── Selected text ──
In this notebook and in models.py, you will:

  1. Define a CNN with images as input and keypoints as output
  2. Construct the transformed FaceKeypointsDataset, just as before
  3. Train the CNN on the training data, tracking loss
  4. See how the trained model performs on test data
  5. If necessary, modify the CNN structure and model hyperparameters, so that it performs well *

* What does well mean?

"Well" means that the model's loss decreases during training and, when applied to test image data, the model produces keypoints that closely match the true keypoints of each face. And you'll see examples of this later in the notebook.


CNN Architecture

Recall that CNN's are defined by a few types of layers:

  • Convolutional layers
  • Maxpooling layers
  • Fully-connected layers

You are required to use the above layers and encouraged to add multiple convolutional layers and things like dropout layers that may prevent overfitting. You are also encouraged to look at literature on keypoint detection, such as this paper, to help you determine the structure of your network.

TODO: Define your model in the provided file models.py file

This file is mostly empty but contains the expected name and some TODO's for creating your model.


PyTorch Neural Nets

To define a neural network in PyTorch, you define the layers of a model in the function __init__ and define the feedforward behavior of a network that employs those initialized layers in the function forward, which takes in an input image tensor, x. The structure of this Net class is shown below and left for you to fill in.

Note: During training, PyTorch will be able to perform backpropagation by keeping track of the network's feedforward behavior and using autograd to calculate the update to the weights in the network.

Define the Layers in __init__

As a reminder, a conv/pool layer may be defined like this (in __init__):

# 1 input image channel (for grayscale images), 32 output channels/feature maps, 3x3 square convolution kernel
self.conv1 = nn.Conv2d(1, 32, 3)

# maxpool that uses a square window of kernel_size=2, stride=2
self.pool = nn.MaxPool2d(2, 2)      
Refer to Layers in forward

Then referred to in the forward function like this, in which the conv1 layer has a ReLu activation applied to it before maxpooling is applied:

x = self.pool(F.relu(self.conv1(x)))
───
Exercise »
According to the notebook text on facial keypoint detection, in which function is the feedforward behavior of a PyTorch network defined?
── Supplied data ──
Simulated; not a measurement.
{"formula": "SrNi2Si2N", "space_group": "I4/mmm", "property": "relaxed structure and formation energy", "method": {"name": "r²SCAN", "program": "dft", "known_error": "On alloys and other crystals with few anions or none in our tests, it missed measured formation enthalpies by 0.05 eV per atom and volumes by 1.5% on average. Its competing phases and elements may have used any of our builds. Put on one zero, their energies agreed within 0.13 meV per atom in nine of ten, but about one magnetic run in fifty ended in another state."}, "notes": ["A learned potential took the relaxation's first steps, and DFT finished it. No distortion of lower symmetry was looked for, except any that an order of spins or orbitals brings, so the crystal may be unstable against one.", "The hull is built from a list of measured and predicted phases of these elements, in the same method. Most of those were relaxed by a learned potential and then loosely by DFT, which in a few left the potential's cell as it was.", "In our tests the cohesive energies of 22 transition metals missed by 0.4 eV per atom on average, and a compound carries its elements' errors in proportion.", "The states at the Fermi level are averaged over about 0.1 eV.", "Our list of phases has no other structure of this formula, so none was compared."], "values": {"formation_energy_eV_per_atom": -0.824, "energy_above_hull_meV_per_atom": 25, "cohesive_energy_eV_per_atom": 5.03, "band_gap_eV": 0.0, "states_at_fermi_level_per_eV_per_atom": 0.32, "unenhanced_sommerfeld_coefficient_mJ_per_K2_per_mol_of_atoms": 0.76, "density_g_per_cm3": 5.27, "volume_Å3_per_atom": 14.45, "magnetic_order": "none", "dimensions_of_bonding": 3, "is_polar": false, "nearest_neighbours_Å": {"Si–N": 1.73, "Ni–Si": 2.27, "Sr–N": 2.71}, "neighbours": {"Sr": "4 N at 2.71 Å and 8 Si at 3.21 Å", "Ni": "4 Si at 2.27 Å and 4 Ni at 2.71 Å", "Si": "1 N at 1.73 Å, 4 Ni at 2.27 Å and 4 Sr at 3.21 Å", "N": "2 Si at 1.73 Å (180° apart) and 4 Sr at 2.71 Å [NSi₂Sr₄ octahedron]"}, "shortest_distances_of_other_pairs_Å": {"Si–Si": 3.46, "Sr–Ni": 3.52, "Sr–Sr": 3.83}, "lowest_mixture_of_other_formulas": [{"formula": "SrNi5Si3", "space_group": "Cmcm", "share_of_atoms": 0.542, "formation_energy_eV_per_atom": -0.587, "structure_is_from": "Alexandria"}, {"formula": "SrSiN2", "space_group": "P2_1/c", "share_of_atoms": 0.259, "formation_energy_eV_per_atom": -1.391, "structure_is_from": "the Materials Project"}, {"formula": "SrNiSi2", "space_group": "R-3m", "share_of_atoms": 0.13, "formation_energy_eV_per_atom": -0.574, "structure_is_from": "Alexandria"}, {"formula": "Sr2Si5N8", "space_group": "Pmn2_1", "share_of_atoms": 0.069, "formation_energy_eV_per_atom": -1.392, "structure_is_from": "the Materials Project"}], "energy_above_that_mixture_meV_per_atom": 25}, "structure": {"cell": {"a": 3.83, "c": 11.819}, "sites": [["Sr", "2a", 0, 0, 0], ["Ni", "4d", 0, 0.5, 0.25], ["Si", "4e", 0, 0, 0.3538], ["N", "2b", 0, 0, 0.5]], "relaxed_in": "r²SCAN", "before_relaxation": {"source": "a calculated one, made by putting other elements into a structure from the Materials Project or the Crystallography Open Database and relaxing it with the learned potential PET-OMat", "space_group": "I4/mmm", "cell": {"a": 3.844, "c": 11.934}, "sites": [["Sr", "2a", 0, 0, 0], ["Ni", "4d", 0, 0.5, 0.25], ["Si", "4e", 0, 0, 0.355], ["N", "2b", 0, 0, 0.5]]}}, "notes_on_the_results": {"notes": ["Through its 4 N, Sr shares edges with 4 Sr, and corners with 4 Sr (Sr–N–Sr 180°). That count leaves out Ni and Si.", "The formation energy is relative to fcc Sr (ferromagnetic in r²SCAN, unlike the real metal; the moments lower that metal by about 8 meV per Sr atom), ferromagnetic fcc Ni, diamond Si and N₂ molecules.", "No lower state came from starting with parallel or opposed spins."]}, "run_times": {"relaxation_and_ground_state": ["The learned potential PET-OMat, first guess at the structure, which DFT may not use (6 atoms): 8 s on 4 vCPUs (AMD EPYC).", "r²SCAN single point, 12 runs: from 5 s (6 atoms, 400 k-points, light settings) to 16 s (12 atoms, 200 k-points, spin-polarised, light settings) on 4 vCPUs (AMD EPYC), summing to 2.1 min.", "r²SCAN relaxation (6 atoms, 512 k-points, 5 steps): 12 s on 4 vCPUs (AMD EPYC).", "r²SCAN single point with band energies (6 atoms, 512 k-points, bands at 210 k-points): 16 s on 4 vCPUs (AMD EPYC).", "Together these used 11 vCPU-minutes."]}}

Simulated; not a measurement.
{"formula": "AgCuPO4", "space_group": "P2_1/c", "property": "a calculation that gave no result", "of": {"calculation": "magnetocrystalline anisotropy", "settings": {"functional": "r2SCAN", "self-consistent": false}}, "method": {"name": "magnetocrystalline anisotropy, for the crystal as relaxed in r²SCAN", "program": "dft"}, "notes": ["The remaining notes are on the crystal's structure and ground state.", "r²SCAN binds monovalent Cu in oxides too weakly against divalent Cu and the metal, by about 0.1 eV for each Cu atom in our test against measurement. So it makes Cu₂O unstable against CuO and Cu, though the real one is stable.", "r²SCAN can choose the wrong magnetic order, or give one to a crystal that really has none."], "caution": "The crystal's structure or ground state is in some doubt; see the notes after the results.", "structure": {"cell": {"a": 7.865, "b": 5.594, "c": 7.535, "beta": 98.68}, "sites": [["Ag", "4e", 0.0688, 0.1195, 0.3071], ["Cu", "4e", 0.4076, 0.1203, 0.6384], ["P", "4e", 0.2754, 0.6172, 0.4912], ["O", "4e", 0.1053, 0.7473, 0.4892], ["O", "4e", 0.2723, 0.0143, 0.8123], ["O", "4e", 0.3109, 0.0592, 0.1519], ["O", "4e", 0.4274, 0.6965, 0.0192]], "relaxed_in": "r²SCAN", "starting_structure": "a measured one from the Crystallography Open Database"}, "ground_state": {"method": "r²SCAN", "program": "dft", "energy_above_hull_meV_per_atom": 3, "magnetic_order": "antiferromagnetic"}, "notes_on_the_results": {"notes": ["The anisotropy is not settled, since second variation couldn't be solved, and self-consistent runs alone aren't made for an order of so low a symmetry. The finest k-mesh has 36 points, with a smearing of 0.05 eV.", "The remaining notes are on the crystal's structure and ground state.", "Without a U, the gap in r²SCAN of a compound with moments on an open d shell can be several times too narrow."]}, "run_times": {"this_calculation": ["r²SCAN single point with force-theorem magnetic anisotropy, stopped by an error (28 atoms, 36 k-points, spin-polarised): 68 s on 16 vCPUs (AMD EPYC).", "r²SCAN single point (28 atoms, 36 k-points, spin-polarised): 37 s on 16 vCPUs (AMD EPYC).", "pymatgen, Ewald sums of magnetic dipoles: 1 s on 4 vCPUs (AMD EPYC).", "Together these used 28 vCPU-minutes."]}}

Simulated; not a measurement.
{"formula": "GaPSeS3", "space_group": "P1", "property": "point defect", "of": {"defect": "F on Se's site"}, "method": {"name": "DD-RSH-CAM supercell at one k-point, with the atoms held where r²SCAN left them after a search in PBEsol, and corrected for its size", "program": "VASP 6.6.1, with our DFT code for the band gap and the permittivities, and pydefect 0.10.1 for the correction", "known_error": "Seventeen donors' levels were 0.19 eV from measured ones on average, but the six deeper than 0.1 eV were 0.4 off and the worst 1.7."}, "notes": ["Charges from +1 to −1 were calculated, in a supercell of 48 atoms whose images lie 11.2 Å apart. There, at one mean-value k-point, away from Γ, VASP relaxed eleven defect structures with PBEsol, and then, with r²SCAN, the best at each charge that the defect held. A relaxation stops, often at its first step in the second functional, once it is predicted to gain under 4 meV more in the first or 8 meV in the second, and that gain is counted. One that runs out of steps may have up to 50 meV left. The size correction (after Kumagai and Oba) uses a static permittivity of 7.6 to 9.2 by axis.", "Only the nearest neighbours are listed, so longer bonds may be left out.", "The remaining notes are on the crystal's structure and ground state.", "The gap in r²SCAN is typically 20 to 30% too narrow, by our tests."], "caution": "Some of these results are doubtful; see the notes after them.", "values": {"host_band_gap_eV": 3.67, "stable_charges": [1, -1], "transition_levels": [{"charges": "+1/-1", "above_valence_band_eV": 2.06, "below_conduction_band_eV": 1.61}]}, "structure": {"cell": {"a": 5.611, "b": 5.718, "c": 5.937, "alpha": 117.49, "beta": 118.06, "gamma": 90.1}, "sites": [["Ga", "1a", 0, 0, 0], ["P", "1a", 0.2567, 0.7616, 0.5057], ["Se", "1a", 0.8854, 0.4092, 0.2509], ["S", "1a", 0.1543, 0.0935, 0.7446], ["S", "1a", 0.3552, 0.8577, 0.2605], ["S", "1a", 0.5937, 0.6569, 0.7444]], "relaxed_in": "r²SCAN", "starting_structure": "a calculated one from the Open Quantum Materials Database"}, "ground_state": {"method": "r²SCAN", "program": "our DFT code", "energy_above_hull_meV_per_atom": 3, "magnetic_order": "none"}, "notes_on_the_results": {"notes": ["VASP then ran DD-RSH-CAM on three of the defect's structures and on the perfect cell, with the atoms held. Those are the states that were stable in r²SCAN or might become so, and the hybrid hasn't tested any other charge. The valence-band top is the perfect cell's highest level, moved by r²SCAN's step from its k-point to the true top, and the gap of 3.7 eV is DD-RSH-CAM's by our DFT code. DD-RSH-CAM's share of exact exchange falls from 100% at short range to 18% at long range, which is the inverse of the crystal's electronic permittivity, and is half way between at 0.4 Å.", "As the Fermi level rises through the gap, the defect's charge goes from +1 to −1. (+1/−1) lies 2.06 eV above the valence-band top and 1.61 eV below the conduction-band bottom. It takes more than one electron at once (negative U), and there the charge 0 lies 0.26 eV higher.", "Counting from the valence-band top, the study from r²SCAN's energies, in HSE06's gap of 3.1 eV, has (+1/−1) at 1.57 eV. That puts (+1/−1) 1.57 eV below HSE06's conduction-band bottom.", "At a charge of +1, it has 1 P at 1.59 Å, where Se had 1 P at 2.21 Å and 1 Ga at 2.41 Å (of which 1 Ga is now 3.86 Å away), and lies 0.7 Å off the site, and one Ga atom has moved 1.2 Å away from the defect's site. At a charge of −1, it has 1 Ga at 1.78 Å, where Se had 1 P at 2.21 Å and 1 Ga at 2.41 Å (of which 1 P is now 2.87 Å away), and lies 1.0 Å off the site.", "At a charge of +1, DD-RSH-CAM leaves a force of 1.6 eV/Å, net of any in the perfect cell, on an atom, so that state might gain up to some tenths of an eV by relaxing."]}, "run_times": {"this_property": ["Our DFT code, r²SCAN DFPT permittivity and Born charges with their ground state (6 atoms, 120 k-points, further k-points of its own for the field's response): 13 s on 16 vCPUs (AMD EPYC).", "Our DFT code, RPA@r²SCAN dielectric matrix at one q-point with its ground state (6 atoms, 4 k-points, 1,285 empty bands, 150 eV screening cutoff): 20 s on 16 vCPUs (Intel Xeon).", "Our DFT code, DD-RSH-CAM single point (6 atoms, 4×4×4 k-mesh): 51 s on 16 vCPUs (Intel Xeon).", "Our DFT code, DD-RSH-CAM's screened stand-in single point with band energies (6 atoms, 4×4×4 k-mesh, bands at 2 k-points): 59 s on 16 vCPUs (Intel Xeon).", "Our DFT code, r²SCAN single point (6 atoms, 4×4×4 k-mesh): 14 s on 4 vCPUs (Intel Xeon).", "Our DFT code, HSE06 single point with band energies (6 atoms, 4×4×4 k-mesh, bands at 2 k-points): 35 s on 16 vCPUs (AMD EPYC).", "Our DFT code, r²SCAN single point with band energies (6 atoms, 5×5×5 k-mesh, bands at 4 k-points): 23 s on 4 vCPUs (Intel Xeon).", "Our DFT code, r²SCAN DFPT Γ-point phonons, permittivity and Born charges with their ground state (6 atoms, 120 k-points, further k-points of its own for the field's response): 30 s on 16 vCPUs (AMD EPYC).", "pydefect, finite-size charge corrections, 12 runs: 2 to 4 s each on 4 vCPUs (AMD EPYC), summing to 36 s.", "Its runs, timed or not, include those on the perfect crystal, and the semilocal search for the defect's structures."]}}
the binding includes that. The bound molecule is an ion, with a Bader charge of +0.6 e and no bond to the face. D3's coefficients for W switch near these structures, by a step of about 0.13 eV for each such atom, so HSE06-D3(BJ)'s values are less sure. The potential that proposed most of the paths lets an arene slip off its metal far more easily than DFT does, so these tops may be too high.", "r²SCAN+rVV10": -0.16, "rev-vdW-DF2": 0.06, "optB88-vdW": -0.47, "HSE06-D3(BJ)": 0.09}, {"member": "Ru(acac)₂(CO)₂ [bis(acetylacetonato)dicarbonylruthenium]", "note": "O–H* + Ru(acac)₂(CO)₂ → O–Ru(acac)(CO)₂* + Hacac. A stretch of its way has no located saddle, and a higher one may lie there. One of its bonds parts where no saddle was located, so its saddle is that of another stage. In r²SCAN+rVV10 its products lie 0.32 eV above that top, which can matter more to its rate. D3's coefficients for W switch near these structures, by a step of about 0.13 eV for each such atom, so HSE06-D3(BJ)'s values are less sure.", "r²SCAN+rVV10": -0.39, "rev-vdW-DF2": -0.15, "optB88-vdW": -0.55, "HSE06-D3(BJ)": -0.73, "ωB97M-V": -0.66}, {"member": "Ru(acac)₃ [tris(acetylacetonato)ruthenium]", "note": "O–H* + Ru(acac)₃ → O–Ru(acac)₂* + Hacac. Its saddle is DFT's version of a proposed path's top, and wasn't joined to the reactants and the product, so a higher one may lie on the way. D3's coefficients for W switch near these structures, by a step of about 0.13 eV for each such atom, so HSE06-D3(BJ)'s values are less sure.", "r²SCAN+rVV10": -0.79, "rev-vdW-DF2": -0.48, "optB88-vdW": -0.99, "HSE06-D3(BJ)": -0.97}, {"member": "Ru(cymene)(chd) [(1,3-cyclohexadiene)(p-cymene)ruthenium]", "note": "O–H* + Ru(cymene)(chd) → O–Ru(chd)(cymene·H)*. Another reaction is quicker, but mostly turns back (Ru(cymene)(chd) → C₁₆H₂₁Ru* + H*, by C–H scission). In r²SCAN+rVV10 both the bound molecule and the face have gained spin, so an electron has probably moved between them, and the binding includes that. The bound molecule is an ion, with a Bader charge of +0.4 e and no bond to the face. D3's coefficients for W switch near these structures, by a step of about 0.13 eV for each such atom, so HSE06-D3(BJ)'s values are less sure. The potential that proposed most of the paths lets an arene slip off its metal far more easily than DFT does, so these tops may be too high.", "r²SCAN+rVV10": 0.74, "rev-vdW-DF2": 0.84, "optB88-vdW": 0.4, "HSE06-D3(BJ)": 0.8}, {"member": "Ru(dmbd)(CO)₃ [tricarbonyl(2,3-dimethylbutadiene)ruthenium]", "note": "O–H* + Ru(dmbd)(CO)₃ → O–Ru(CO)₃(dmbd·H)*. D3's coefficients for W switch near these structures, by a step of about 0.13 eV for each such atom, so HSE06-D3(BJ)'s values are less sure.", "r²SCAN+rVV10": -0.09, "rev-vdW-DF2": 0.05, "optB88-vdW": -0.15, "HSE06-D3(BJ)": -0.16}, {"member": "Ru(dmpd)₂ [bis(2,4-dimethylpentadienyl)ruthenium]", "note": "O–H* + Ru(dmpd)₂ → O–Ru(dmpd)* + Hdmpd. Another proposed path, which might be lower, came to nothing in DFT. In r²SCAN+rVV10 its products lie 0.58 eV above that top, which can matter more to its rate. D3's coefficients for W switch near these structures, by a step of about 0.13 eV for each such atom, so HSE06-D3(BJ)'s values are less sure.", "r²SCAN+rVV10": -0.83, "rev-vdW-DF2": -0.71, "optB88-vdW": -0.98, "HSE06-D3(BJ)": -0.95}, {"member": "Ru(tmm)(CO)₃ [tricarbonyl(trimethylenemethane)ruthenium]", "note": "O–H* + Ru(tmm)(CO)₃ → O–Ru(CO)₃(tmm·H)*. D3's coefficients for W switch near these structures, by a step of about 0.13 eV for each such atom, so HSE06-D3(BJ)'s values are less sure.", "r²SCAN+rVV10": 0.22, "rev-vdW-DF2": 0.35, "optB88-vdW": 0.12, "HSE06-D3(BJ)": 0.18, "ωB97M-V": 0.18}, {"member": "RuCpEt(CO)₂ [dicarbonyl(cyclopentadienyl)(ethyl)ruthenium]", "note": "O–H* + RuCpEt(CO)₂ → O–Ru(C₅H₅)(CO)₂* + C₂H₆. Another proposed path, which might be lower, came to nothing in DFT. D3's coefficients for W switch near these structures, by a step of about 0.13 eV for each such atom, so HSE06-D3(BJ)'s values are less sure.", "r²SCAN+rVV10": -0.05, "rev-vdW-DF2": 0.05, "optB88-vdW": -0.19, "HSE06-D3(BJ)": -0.18}, {"member": "RuCp₂ [bis(cyclopentadienyl)ruthenium]", "note": "O–H* + RuCp₂ → O–Ru(C₅H₅)* + CpH. Its top is the highest structure on the lowest way through all that DFT's search calculated, and may be no true saddle. D3's coefficients for W switch near these structures, by a step of about 0.13 eV for each such atom, so HSE06-D3(BJ)'s values are less sure.", "r²SCAN+rVV10": 0.15, "rev-vdW-DF2": 0.29, "optB88-vdW": 0.0, "HSE06-D3(BJ)": 0.14}, {"member": "RuO₄ [ruthenium tetroxide]", "note": "RuO₄ → RuO₄, which only trades O with the face, and is left with no bond to it. One of its bonds parts where no saddle was located, so its saddle is that of another stage. Its saddle is very loose, or another motion's. Its product is a neutral RuO₄ with no bond to the face, which could desorb. That wasn't calculated, so the rate is that of making it, and not of anything's staying. D3's coefficients for W switch near these structures, by a step of about 0.13 eV for each such atom, so HSE06-D3(BJ)'s values are less sure.", "r²SCAN+rVV10": 0.49, "rev-vdW-DF2": 0.62, "optB88-vdW": 0.48, "HSE06-D3(BJ)": 0.68, "ωB97M-V": 0.81}], "agreement": {"margin": 0.03, "all methods": {"on_each_member's_sign": {"agree": 21, "disagree": 4, "too_close_to_tell": 4}, "on_each_pair's_order": {"agree": 330, "disagree": 48, "too_close_to_tell": 28}}, "rev-vdW-DF2 against r²SCAN+rVV10": {"on_each_member's_sign": {"agree": 24, "disagree": 4, "too_close_to_tell": 1}, "on_each_pair's_order": {"agree": 365, "disagree": 9, "too_close_to_tell": 32}, "mean_difference": 0.155, "mean_absolute_difference_as_percent_of_the_mean_size": 33.8, "mean_absolute_difference_in_changes_between_members_as_percent_of_their_mean_size": 14.1}, "optB88-vdW against r²SCAN+rVV10": {"on_each_member's_sign": {"agree": 27, "disagree": 0, "too_close_to_tell": 2}, "on_each_pair's_order": {"agree": 359, "disagree": 18, "too_close_to_tell": 29}, "mean_difference": -0.125,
───
Output for this task »
In the function forward.